Mr. Chief Justice Jones

delivered the opinion of the court:

This court granted Michael Martino’s petition for a writ of habeas corpus, and allowed his motion to sue as a poor person. Respondent, Joseph E. Ragen, acting warden of the Illinois State Penitentiary, Joliet branch, made return to the writ of habeas corpus, and later filed a motion to quash the writ and to dismiss the petition. Thereafter, petitioner, pro se, filed what he called a motion to dismiss the motion of respondent. In reality it appears to be a brief and argument.

October 11, 1933, petitioner was convicted of murder in the criminal court of Cook county and sentenced to imprisonment in the penitentiary for a term of twenty-five years, where he has been incarcerated since that time. The only contention advanced by petitioner as ground for his release on a writ of habeas corpus is that he was not tried within four months after his commitment.

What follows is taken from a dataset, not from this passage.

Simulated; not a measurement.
{"formula": "Rb2PuO2Cl4", "space_group": "C2/m", "property": "surface energy and band edges", "of": {"face": "(1 1 0)", "termination": "Cl, with Rb at 0.16 Å beneath it as cut"}, "method": {"name": "r²SCAN+rVV10 on a slab, with HSE06 for the band edges that are marked so", "program": "dft", "known_error": "Magnets with a gap are untested, and on ten faces of other crystals ionisation energies were on average 0.8 eV too low in r²SCAN and 0.4 eV off in HSE06, and up to 1.7 and 1.1 too low."}, "notes": ["The slab was started in the crystal's magnetic order, and no other was tried at the face.", "Its f electrons can settle in other orbitals than the crystal's, which isn't checked directly. In our tests that moved a metal's surface energy by about 0.1 J/m², and made an oxide's far too high.", "The moments are sizes, for each element's outermost atoms, however deep those lie. Each is within a sphere whose radius is about 0.4 of its atom's shortest bond, so a change in that bond at the face changes the value by that alone.", "The cut breaks 16.2 Rb–Cl (3.32 to 3.48 Å) and 5.4 Rb–O (3.79 Å) bonds per nm², for the two new faces together.", "The slab's atoms weren't shaken in DFT, so any distortion that orders the orbitals at the face may have been missed. In our tests with a U on six faces whose ions have a choice of orbitals, shaking lowered two surface energies, by 12 and 23%.", "The slab is bare and stoichiometric. A learned potential (PET-OMat) chose its cut and starting positions, from which r²SCAN+rVV10 relaxed it, with its middle held. A reconstruction may have been missed.", "The remaining notes are on the crystal's structure and ground state.", "A partly filled 5f shell has several states in r²SCAN, and a calculation can end in one that is up to 0.1 eV per atom above the lowest, with another gap and another ranking of the magnetic orders.", "r²SCAN puts the filled 5f levels of plutonium too high and the empty ones too low, so the real gap may be much wider than r²SCAN's, as it was by 1.5 to 2 eV in our tests of three dioxides.", "r²SCAN+rVV10 can choose the wrong magnetic order, or give one to a crystal that really has none."], "caution": "The crystal's structure or ground state is in some doubt; see the notes after the results.", "structure": {"cell": {"a": 11.221, "b": 7.511, "c": 5.533, "beta": 98.17}, "sites": [["Rb", "4i", 0.3407, 0, 0.695], ["Pu", "2a", 0, 0, 0], ["O", "4i", 0.1174, 0, 0.2428], ["Cl", "8j", 0.1079, 0.2582, 0.7826]], "relaxed_in": "r²SCAN+rVV10", "starting_structure": "a measured one from the Crystallography Open Database", "slab": {"atoms": 54, "thickness_A": 18.7, "surface_cell": {"a": 8.21, "b": 9.22, "gamma": 101.4}}}, "values": {"surface_energy_J_per_m2": 0.23, "ionisation_energy_eV": 6.37, "electron_affinity_eV": 5.09, "ionisation_energy_hse06_eV": 7.25, "electron_affinity_hse06_eV": 4.48, "gap_at_face_eV": 1.28, "tensile_surface_stress_averaged_over_directions_N_per_m": 0.1, "outer_atoms_move_out_from_slab_middle_A": {"Cl": 0.07}, "moment_within_spheres_of_topmost_atoms_μB": {"Pu": 1.63}, "their_moment_within_spheres_in_the_crystal_μB": {"Pu": 1.63}}, "ground_state": {"method": "r²SCAN+rVV10", "program": "dft", "energy_above_hull_meV_per_atom": 0, "magnetic_order": "antiferromagnetic"}, "notes_on_the_results": {"notes": ["Spin–orbit coupling is left out, which can narrow the gap, and move a band edge by up to about 1 eV if that has Pu character.", "The remaining notes are on the crystal's structure and ground state.", "The ground state's moments on plutonium are the spins alone, without the orbital moments that spin–orbit coupling brings. The real moments on plutonium, and their order, may be quite different, or they may vanish."]}, "run_times": {"this_property": ["The learned potential PET-OMat, first guess at the structure, which DFT may not use (18 atoms): 13 s on 4 vCPUs (AMD EPYC).", "The learned potential PET-OMat, screening and relaxations of candidate slabs, 3 runs (at most 96 atoms): from 1.8 min (1 face) to 6.2 min (12 faces) on 16 vCPUs (AMD EPYC), summing to 10 min.", "r²SCAN+rVV10 relaxation in a fixed cell, 6 runs (spin-polarised, cell with vacuum): from 4.3 min (36 atoms, 6 k-points, 3 steps) to 13 min (36 atoms, 4 k-points, 6 steps) on 16 vCPUs (AMD EPYC), summing to 43 min.", "r²SCAN+rVV10 single point, 12 runs (spin-polarised): from 66 s (18 atoms, 30 k-points) to 8.7 min (54 atoms, 9 k-points, cell with vacuum) on 16 vCPUs (AMD EPYC), summing to 36 min.", "r²SCAN+rVV10 single point with band energies, 4 runs (spin-polarised): from 41 s (18 atoms, 18 k-points, bands at 1 k-point) to 10 min (54 atoms, 9 k-points, bands at 17 k-points, cell with vacuum) on 16 vCPUs (AMD EPYC), summing to 25 min.", "HSE06 single point with band energies, 2 runs (18 atoms, 18 k-points, bands at 2 k-points, spin-polarised): 5.1 to 6.3 min each on 16 vCPUs (AMD EPYC).", "PBEsol+U single point, 2 runs (18 atoms, 9 k-points, spin-polarised): 6 to 22 s each on 4 vCPUs (AMD EPYC).", "PBEsol+U single point (18 atoms, 9 k-points, spin-polarised): 23 s on 16 vCPUs (AMD EPYC).", "PBEsol+U search for the lowest filling of the orbitals (18 atoms, 9 k-points, spin-polarised, light settings): 42 s on 4 vCPUs (AMD EPYC).", "HSE06 single point, 3 runs (36 atoms, 4 k-points, spin-polarised, cell with vacuum): 39 min to 5.1 h each on 16 vCPUs (AMD EPYC), summing to 6.6 h.", "HSE06 single point, with its SCF unconverged (36 atoms, 4 k-points, spin-polarised, cell with vacuum): 6.5 min on 16 vCPUs (AMD EPYC).", "Together these used 141 vCPU-hours.", "These runs were for 3 cuts of its faces together."]}}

The provision *343of the Criminal Code relied on, in so far as pertinent here, is: “Any person committed for a criminal offense or supposed criminal offense, and not admitted to bail, and not tried by the court having jurisdiction of the offense, within four months of the date of commitment, shall be set at liberty by the court, unless the delay shall happen on the application of the prisoner” etc. Ill. Rev. Stat. 1939, chap. 38, par. 748.

Petitioner was committed to the Cook county jail on a charge of murder May 20, 1933. His trial began October 9, !933, and he was found guilty by a jury October 11, 1933. Thus, it is true he was not tried within four months of his commitment, which period ended September 20, 1933. However, it appears from the records of the criminal court of Cook county, certified copies of which are attached to and made a part of respondent’s return to the writ, that after Martino had entered a plea of not guilty on May 23, 1933, an order was entered continuing the cause to July 10, 1933; that July 3, 1933, the following order was entered: “On motion of counsel for said defendant, it is ordered that this cause be and the same is hereby continued until August 7, A. D. 1933.” August 7, the court entered this order: “And by express consent and agreement between the State’s attorney and the said defendant and his counsel now here given and made in open court, it is ordered that this cause be and the same is hereby continued until the September Term, A. D. 1933.” Petitioner does not question the truth or accuracy of the records of these orders. It further appears that September 6, 1933, the cause was set for trial by the court for September 21, 1933. September 21, 1933, the record shows: “It is ordered by the court that this cause be and the same is hereby continued until October 9, A. D. 1933.” Martino contends that on October 9, 1933, he asked for an immediate trial but this was denied him. This contention is frivolous, for the record shows the trial began October 9, the jury was selected and sworn, and “the *344hour of recess having arrived, cause continued until tomorrow morning.”' The next day the evidence was introduced, and the following day the verdict of the jury was returned. It is not denied that the two continuances from July io, 1933, to the September term, 1933, were the result of either petitioner’s own motion or of his express consent and agreement. Thus, petitioner was responsible for his trial being delayed approximately two months. In view of this, he cannot be heard to complain because he was not tried until four and one-half months after his commitment.

For these reasons, the writ of habeas corpus is quashed and the petition dismissed.

Writ quashed and petition dismissed.